The pursuers averred that they were the onerous indorsees of bills of lading of the two cargoes of flax which had been shipped at Riga for Dundee on board of vessels belonging to the defenders the Gem Line Company. They averred against Martin & Company that they were creditors of the Riga merchants who had shipped the cargoes, and that they had by false representations induced these merchants to send the cargo to Dundee in order that they might secure and realise it, and so obtain payment of the debts due to them, and that they had, by arresting the cargo on its arrival ad fundandam jurisdictionem, and afterwards on the dependence of an action against the Riga merchants, obstructed its delivery to the pursuers.

It was not averred that the Gem Line Company were cognisant of the false representations alleged to have been made by the other defenders.

The Lord Ordinary ( Kincairney) on 15th July 1890 allowed the pursuers a proof of their averments as against Martin & Company, but assoilzied the Gem Line Company.

The pursuers reclaimed.

At the hearing they asked to be allowed to amend their record by adding to and making more specific their averments against the Gem Line Company, which the Lord Ordinary had not thought sufficiently specific. In the amendment proposed the pursuers averred that the Gem Line Company were parties to the fraud which the other defenders were alleged to have committed.

At advising—

Judgment:

Lord President—I do not think there can be any doubt that the condition of allowing the amendment must be that the reclaimers shall pay the expenses since the date of the close of the record. This is one of a considerable class of cases in which we are called upon to allow such amendments in the case of records which have been closed without proper consideration. It appears to me that sufficient attention is not paid to the state of the record even in this Court. We have had occasion very lately to see what scant attention is paid in the inferior courts at that stage of the process, and I think that if we are to apply the rule to which we have given effect in the cases to which I have referred— Campbell v. Prestongrange Coal Company, December 2, 1890, and Macdonald v. Clyde Shipping Company, December 6, 1890, both in the First Division, in the case of records made up in the inferior courts— multo majis are we bound to apply it to records made up in this Court?

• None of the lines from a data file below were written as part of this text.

Calculated properties

When a (10-10) slab of CrPtTe₄ in P-3m1 (d_slab = 6.9 Å) is calculated with GGA-PBEsol, the net spin moment is 0.48 μ_B/atom.
We ran r²SCAN on a (11-20) slab of CoRu in R-3m (d_slab = 6.4 Å) and found that its net spin moment is 1.09 μ_B/atom.
When the (001) surface of Ir2Co3 in Immm (6.5 Å film) is calculated with LDA, the net spin moment is 1.14 μ_B/atom.
We ran r²SCAN on a (110) film of MnFePdSi (about 8 Å thick, with Co for the outermost Fe) and found that its net spin moment is 1.35 μ_B/atom.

Computed values

- SiGeS4 (I41/a): MACE-MPA-0+D3(BJ) (machine-learned potential) arithmetic mean of the Voigt and Reuss shear moduli 12.95 GPa, E_VRH 32.68 GPa, maximum zone-centre vibrational frequency of the computational cell 531.2 1/cm, ΔH_mix relative to GeS2 (P42/nmc) and SiS2 (P42/nmc) -10.78 meV atom⁻¹, ν (Hill average) 0.261
- tetragonal V3Nb (P4/mmm), on the lattice of V3W: HISS+SOC calculated band-gap energy 0.00 eV
- Ca3Tl3SeS2Cl3 (Cm), -2% uniaxial strain along [100]: r2SCAN+rVV10 calculated smallest direct gap 3.067 eV
- tetragonal LaAu2Ge2 (I4/mmm): HSE06 hybrid DFT DOS near E_F (about ±0.2 eV) 0.210 states/eV per atom
- tetragonal Mg5CdZn4Sn2 (I4/mmm), +2.4% biaxial strain in the (001) plane: v2-sregTM DOS near E_F (about ±0.4 eV) 0.357 states/eV per atom
- tetradymite-type Bi2Te2Se (R-3m): r2SCAN+D3(BJ) (remark: without LO-TO splitting) highest phonon wavenumber at q = 0 (without LO–TO splitting) 155 1/cm [expt.: highest zone-centre phonon 154.6 cm⁻¹ (ordered tetradymite, quintuple layers Te-Bi-Se-Bi-Te, single crystal, 10 K, Raman scattering)]
- cubic MnPd2Pb (Fm-3m): PBEsol+DMFT max. long-lived d moment (PM state) 4.026 μ_B, largest instantaneous d-electron local moment 4.096 μ_B
- Ge7C (Pm): DFT (PBEsol) lowest zone-centre optic mode frequency (negative when imaginary) 47.46 1/cm
- BaSr3Cl4F4 (I4mm): r2SCAN meta-GGA (remark: doubtful) directional harmonic mean hole mass ⟨1/m_h*⟩⁻¹ 1.219 m_e
- monoclinic CsI2 (C2/m), -2% biaxial strain in the (100) plane: DFT (PBEsol) (remark: without LO-TO splitting) highest phonon wavenumber at q = 0 (without LO–TO splitting) 161 1/cm
- monoclinic Ba2CaMgZn2Se6 (C2/m): r2SCAN meta-GGA direction-averaged optical dielectric constant 5.526, directionally averaged long-wavelength refractive index 2.351
- TiWC (Pmn21): PET-OMAD-S (machine-learned potential) lowest zone-centre optic mode frequency (negative when imaginary) 110.5 1/cm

First-principles data

Ag<sub>3</sub>Sb [Pmmn], (100)-oriented surface, 7.2 Å thick layer; PBE+D3(BJ); density of states N(E) averaged over approximately E<sub>F</sub> ± 0.2 eV 0.358 states/eV per atom
Bi<sub>2</sub>MnTe<sub>4</sub> [R-3m]; PBE+D3(BJ); volume 30.5 Å^3/atom [lab value: volume = 31.69 Å³/atom (diffraction)]
Au<sub>2</sub>Cu [P-3m1], (0001)-oriented surface, 19.8 Å thick layer; SevenNet-0 (machine-learned potential); surface energy per unit area 0.52 J/m^2
ordered WS<sub>0.75</sub>Se<sub>1.25</sub> [P3m1]; PBE+D3(BJ); unit-cell parameter a 3.232 Å; lattice parameter c 25.07 Å
ordered Mg<sub>0.75</sub>Zn<sub>0.25</sub>O [Pm-3m]; PBE0; calculated max. energy gap near E<sub>F</sub> 4.909 eV; calculated E<sub>gap</sub> (HOMO-LUMO) 4.909 eV
ordered W<sub>0.25</sub>Mo<sub>0.75</sub>S<sub>2</sub> [Cm]; DFT-LDA; conduction-band effective mass 0.72 m_e
Zr2WTiSe8 [C2/m]; DFT-LDA (remark: doubtful: it includes the strain energy of another functional's geometry); formation energy from the elements -1.03 eV per atom
ordered PbS<sub>0.5</sub>Se<sub>0.5</sub> [R-3m], (11-20)-oriented surface, 8.5 Å thick layer; DFT-LDA; ionization energy 4.72 eV
Yb2SO [P4/mmm]; revTPSS (remark: 4f levels left out); calculated energy band gap 2.09 eV
Al<sub>3</sub>GaPSb<sub>3</sub> [Cm], (010)-oriented surface, 4.2 Å thick layer; DFT (PBEsol); calculated smallest valence-to-conduction band gap at the same k-point 1.551 eV
B<sub>2</sub>NP [R3m], (11-20)-oriented surface, 4.4 Å thick layer; vdW-DF2; WF 5.61 eV
CuO<sub>2</sub>Sn [P4mm], atomically thin sheet, 3-layer; DFT-LDA (remark: doubtful); WF 4.93 eV
body-centered tetragonal In, (001)-oriented surface, 6.9 Å thick layer; MACE-MPA-0 (machine-learned potential) (remark: doubtful); surface energy per unit area 0.36 J/m^2 [lab value: In (I4/mmm): mean surface energy = 0.63 J/m² (generally measured just below the melting point)]
Al<sub>3</sub>N<sub>8</sub>Ta<sub>3</sub> [Pm], neutral aluminum vacancy (site 3 of 3), 42-atom supercell; vdW-DF; calculated max. energy gap near E<sub>F</sub> 0.921 eV; calculated E<sub>gap</sub> (HOMO-LUMO) 0.000 eV
cubic F<sub>6</sub>K<sub>2</sub>Si, (110)-oriented surface, 8.8 Å thick layer; DFT (PBE); surface energy per unit area 0.18 J/m^2
AlAs<sub>3</sub>In<sub>2</sub> [Imm2], (100)-oriented surface, 8.4 Å thick layer; HSE06 hybrid DFT; calculated energy band gap 1.85 eV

Simulation summary

Crystal  Case  Theory  Remark  Result
4H-SiC (P63mc) with B on 2.08% of the C sites (1.0×10²¹ cm⁻³)  periodic array of neutral dopants, site beside 4 Si (quasi-cubic), at the undoped r2SCAN lattice, site symmetry 3m, no spin-orbit coupling  TASK on r2SCAN geometries  the same calculation in HSE06 missed its lab check; another form is close in energy, and other methods may prefer it  optical effective mass along c (undoped host with as many holes in rigid bands) 0.942 m_e; optical effective mass perpendicular to c (undoped host with as many holes in rigid bands) 1.07 m_e
the gas-phase dissociative ionization e⁻ + MoCl6 → MoCl5 + Cl⁺ + 2 e⁻  -  B2GP-PLYP-D3(BJ)//ωB97X-D3(BJ)  not checked against measurements  thermochemical threshold energy at 0 K 14.49 eV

There is another consideration in the present case which leads to the same result. The action has now been converted into an action based upon the ground of

Page: 172

fraud, which it was not before the amendment was made. This amounts of course to a very serious charge, and I do not think that amendments of so serious a character ought to be allowed except upon the condition of payment of expenses from the date of the closing of the record.

Lord Adam concurred.

Lord M'Laren—I am glad that your Lordship has called attention to the necessity for greater care on the part of counsel and agents at that stage of a process which consists in the closing of the record. I am aware that very little time is allowed by the statute for consideration of the pleadings prior to the closing of the record, but an application may always be made to the Lord Ordinary, and a reasonable postponement will always be granted. I rather think there may be too great a desire to minimise expense at the earlier stages of a process, and that this perhaps may account for what takes place.

Lord Kinnear concurred.

The Court, on condition of the pursuers paying the defenders' expenses since the closing of the record, allowed the amendment to be made, and appointed the amended record to be printed and boxed quam primum: Allowed an account of the expenses as found due to be given in, and remitted the same to the Auditor to tax and report.

Counsel:

Counsel for the Pursuers— D.-F. Balfour— Guthrie. Agents— Henderson & Clark, W.S.

Counsel for the Defenders — Graham Murray— C. S. Dickson. Agent— J. Smith Clark, S.S.C.